So what should you do to make the most of meeting with your peers on the leadership team?

Communicate the Needs of Product and Engineering

The engineering and technical organization can start to seem like a black box to other parts of the organization like sales and marketing as a company grows. What used to be common knowledge and shared between functions of a company is often lost without an explicit effort to support those communications.

As a technical leader, you have a unique opportunity to be an advocate for the product and engineering team within your company. Something as simple as communicating how the product and engineer teams set goals, prioritize work, and manage risk to other leaders can have an immense payoff — sales can better inform customers, marketing can better manage timelines and product and feature slips, the finance team can better understand budget requests, and the HR organization can design better ways to build a recruiting machine for and empower product and engineering employees.

Understand what they need from you.

“If we know what other leaders on the team need, we can do a better job of communicating the information that's relevant to them,” he says. “We can also do a better job when someone asks us, 'Hey, is this feasible?' instead of saying, 'No' too soon. Instead, you can say, 'Well, here's what that would take, what do you think?'”

Perhaps the most interesting byproduct of going out of your way to get to know others is that your own goals will become much clearer, Cooke explains.

As a CTO, you're likely focused on what you can do to help the business overall. “Knowing what key people in your organization need to be successful is one of the most meaningful things you can do to impact the company,” he says. “For example, meeting with the CMO to proactively support an upcoming user conference means I can help find speakers or line up customers to attend. When I meet with our chief revenue officer, I can learn about the sales cycle and attend important customer and partners meetings to help the company meet our numbers. At Twilio, I found an opportunity to support the legal team and help develop and execute the IP strategy.”
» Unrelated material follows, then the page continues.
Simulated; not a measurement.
{"formula": "Ca2ScNpN4", "space_group": "P2/m", "property": "orbital make-up of the electronic states", "method": {"name": "r²SCAN, with Löwdin's projections of the states", "program": "our DFT code", "known_error": "In our tests on 61 crystals, our DFT code and VASP agreed within 0.05 eV on a centre and 1 point on a share nine times in ten, but another choice of orbitals often changes a share by 10 to 60% of itself, and typically moves a centre by 0.1 eV, or by 0.3 for an early metal's d and 0.7 for a metal's p."}, "notes": ["Our DFT code projects the states on free atoms' orbitals, made orthogonal by Löwdin's method, and our own script averages over energy, so counts and shares are approximate.", "A shell's centre is the mean energy of the middle 80% of its filled states, over all its element's atoms, and its marks are the means around their 10% and 90% points. Its count includes its share of the bonds, so a formally empty shell has one too.", "What a shell has below the lowest energy that is counted, as in the 2s bands of N, O and F, is left out, so its count can be short.", "Energies are from the valence-band top, and states are counted down to −12 eV. A shell may have gaps between its marks, so its centre is a mean and needn't be a level. Weight in a distant band can pull a mark far out, and the centre too.", "In reality the 5f states of Np are much changed by spin–orbit coupling and by correlation, which are left out, so their figures are only a rough guide.", "The shares of the highest filled and the lowest empty state are means over any states that are degenerate with them. Those within 0.3 eV can differ, since a flatter band nearby can outweigh that state.", "The rest of the states lies in shells that aren't named, such as most elements' outer s, or in no orbital, as between the atoms. Most metals' empty p shells aren't projected on, so their neighbours' counts and shares take in part of that weight.", "The empty d shell of Ca is projected on for the shares, and not for the counts.", "The d shells of Ca, Sc and Np are wide enough to take in part of the neighbours' states, so their weight in the filled states can be too high.", "The remaining notes are on the crystal's structure and ground state.", "A partly filled 5f shell has several states in r²SCAN, and a calculation can end in one that is up to 0.1 eV per atom above the lowest, with another gap and another ranking of the magnetic orders.", "The ground state's moments on neptunium are the spins alone, without the orbital moments that spin–orbit coupling brings. The real moments on neptunium, and their order, may be quite different, or they may vanish.", "r²SCAN puts the filled 5f levels of neptunium too high and the empty ones too low, so the real gap may be much wider than r²SCAN's.", "With spin–orbit coupling a gap in r²SCAN is usually too narrow, so it needn't be nearer the real one than the gap without.", "r²SCAN can choose the wrong magnetic order, or give one to a crystal that really has none."], "caution": "The crystal's structure or ground state is in some doubt; see the notes after the results.", "structure": {"cell": {"a": 5.737, "b": 3.445, "c": 5.887, "beta": 107.47}, "sites": [["Ca", "1a", 0, 0, 0], ["Ca", "1e", 0.5, 0.5, 0], ["Sc", "1f", 0, 0.5, 0.5], ["Np", "1g", 0.5, 0, 0.5], ["N", "2m", 0.2531, 0, 0.7093], ["N", "2n", 0.2547, 0.5, 0.2795]], "relaxed_in": "r²SCAN", "starting_structure": "a calculated one from the Alexandria database"}, "values": {"filled_shells": {"Sc 3d": {"electrons_per_atom": 1.3, "centre_eV": -3.09, "lower_mark_eV": -4.3, "upper_mark_eV": -2.0}, "Np 6d": {"electrons_per_atom": 1.9, "centre_eV": -3.73, "lower_mark_eV": -4.8, "upper_mark_eV": -2.5}, "Np 5f": {"electrons_per_atom": 3.8, "centre_eV": -1.67, "lower_mark_eV": -3.3, "upper_mark_eV": -0.4}, "N 2p": {"electrons_per_atom": 4.2, "centre_eV": -3.02, "lower_mark_eV": -4.3, "upper_mark_eV": -1.9}}, "shares_within_0.3_eV_of_the_valence_band_top_percent": {"Np 5f": 81, "N 2p": 10, "Ca 3d": 4, "Np 6d": 3, "Sc 3d": 1, "the rest": 1}, "shares_within_0.3_eV_of_the_conduction_band_bottom_percent": {"Np 5f": 38, "Ca 3d": 23, "Sc 3d": 22, "Np 6d": 9, "N 2p": 5, "the rest": 3}, "shares_of_the_highest_filled_state_percent": {"Np 5f": 86, "N 2p": 13, "the rest": 1}, "shares_of_the_lowest_empty_state_percent": {"Ca 3d": 45, "Sc 3d": 26, "Np 6d": 25, "N 2p": 3, "the rest": 2}, "other_spins_edge_below_the_valence_band_top_eV": 1.21, "other_spins_edge_above_the_conduction_band_bottom_eV": 0.18, "top_and_bottom_have_opposite_spins": false}, "ground_state": {"method": "r²SCAN", "program": "our DFT code", "energy_above_hull_meV_per_atom": 22, "magnetic_order": "ferromagnetic", "kind_of_order_is_decided_in_this_method": false}, "notes_on_the_results": {"notes": ["The remaining notes are on the crystal's structure and ground state.", "The magnetic order is undecided, since the lowest states are too close to rank with confidence.", "The gap depends on the order: in r²SCAN and on the same k-points, another state, with opposed spins and no net moment, has a gap that is 0.11 eV wider."]}, "run_times": {"this_property": ["Our DFT code, r²SCAN single point with density of states, 2 runs (8 atoms, 270 k-points, 1,600-point k-mesh for the density of states, spin-polarised): 21 to 51 s each on 16 vCPUs.", "Of these, the runs added for the analysis of the shells (methods run: r²SCAN) used 14 vCPU-minutes.", "Of these, the runs added for the analysis of the band edges (methods run: r²SCAN) used 5.6 vCPU-minutes.", "A calculation may also rest on runs that weren't added for it."]}}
2 bonds), which may hold some of the charge, and may be rarer in a real film.", "At charge +2, the cells' sites rank quite differently in PBEsol than in r²SCAN, so the mean there is probably too high, and its levels unsure.", "At charge +3 in cell 2, the guest binds to or undoes a flaw of the cell's own (Si with 5 bonds), which may hold some of the charge, and may be rarer in a real film.", "At charge +3 in cell 3, the guest binds to or undoes a flaw of the cell's own (N with 2 bonds), which may hold some of the charge, and may be rarer in a real film."]}, "run_times": ["the guest's starting places, by geometry alone, 3 runs: 12 to 15 s each on 4 vCPUs (Intel Xeon).", "relaxations with a learned potential, and not DFT, 24 runs (111 atoms): 5 to 27 s each on one shared H100.", "relaxations at each charge, in r²SCAN at the searches' cutoff, in our DFT code, 3 runs (111 atoms): 197 to 221 s each on one H200.", "single points in r²SCAN, then r²SCAN+rVV10, then PBEsol, with the search for lower states, in our DFT code, 15 runs (110 to 111 atoms): 54 to 1,326 s each on 8 vCPUs (AMD EPYC, Intel Xeon).", "single points in HSE06, then DD-PBE0, with the search for lower states, in our DFT code, 3 runs (110 atoms): 12 to 15 s each on one H200.", "relaxations at each charge, in r²SCAN at the searches' cutoff, in our DFT code, 3 runs (111 atoms): 821 to 5,670 s each on 4 vCPUs (Intel Xeon).", "single points in HSE06, then DD-PBE0, with the search for lower states, in our DFT code, 11 runs (111 atoms): 25 to 34 s each on one H100.", "relaxations of the film with the guest taken out, in r²SCAN at the searches' cutoff, in our DFT code, 3 runs (110 atoms): 369 to 754 s each on 4 vCPUs (Intel Xeon).", "single points in r²SCAN, with the search for lower states, in our DFT code, 3 runs (110 atoms): 155 to 736 s each on 8 vCPUs (AMD EPYC, Intel Xeon).", "single points in HSE06, then DD-PBE0, with the search for lower states, in our DFT code (111 atoms): 2,349 s on 16 vCPUs (Intel Xeon).", "the free atom in r²SCAN, in our DFT code (1 atoms): 24 s on 8 vCPUs (AMD EPYC).", "the free atom in r²SCAN+rVV10, in our DFT code (1 atoms): 32 s on 8 vCPUs (AMD EPYC).", "the free atom in PBEsol, in our DFT code (1 atoms): 15 s on 8 vCPUs (AMD EPYC).", "the free atom in HSE06, in our DFT code (1 atoms): 23 s on 8 vCPUs (AMD EPYC).", "the free atom in DD-PBE0, in our DFT code (1 atoms): 25 s on 8 vCPUs (AMD EPYC).", "the guest's own crystal, relaxed in r²SCAN, in our DFT code (1 atoms): 11 s on 8 vCPUs (AMD EPYC).", "the guest's own crystal, relaxed in r²SCAN+rVV10, in our DFT code (1 atoms): 14 s on 8 vCPUs (AMD EPYC).", "the guest's own crystal, relaxed in PBEsol, in our DFT code (1 atoms): 8 s on 8 vCPUs (AMD EPYC)."]}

You won't know about many of the most critical challenges at your company unless you build the right communication channels.

Know What It Means to Be a Good Executive

There are several resources in this area that Cooke has found especially helpful. One is an essay that Peter Drucker wrote about the eight different attributes of the effective executive. Generally speaking, the best leaders in these roles know how to do the following (the five most important traits):

  • They find the right problems to solve. They don't just surface all of the ones they see.
  • They know how to put challenges in the context of the business' success to explain why they’re crucial and need solutions.
  • They know how to build a concrete, feasible plan for tackling these problems.
  • They know how to communicate to various teams and the company about what is being done and why it's important.
  • They are execution oriented and turn the plan into action.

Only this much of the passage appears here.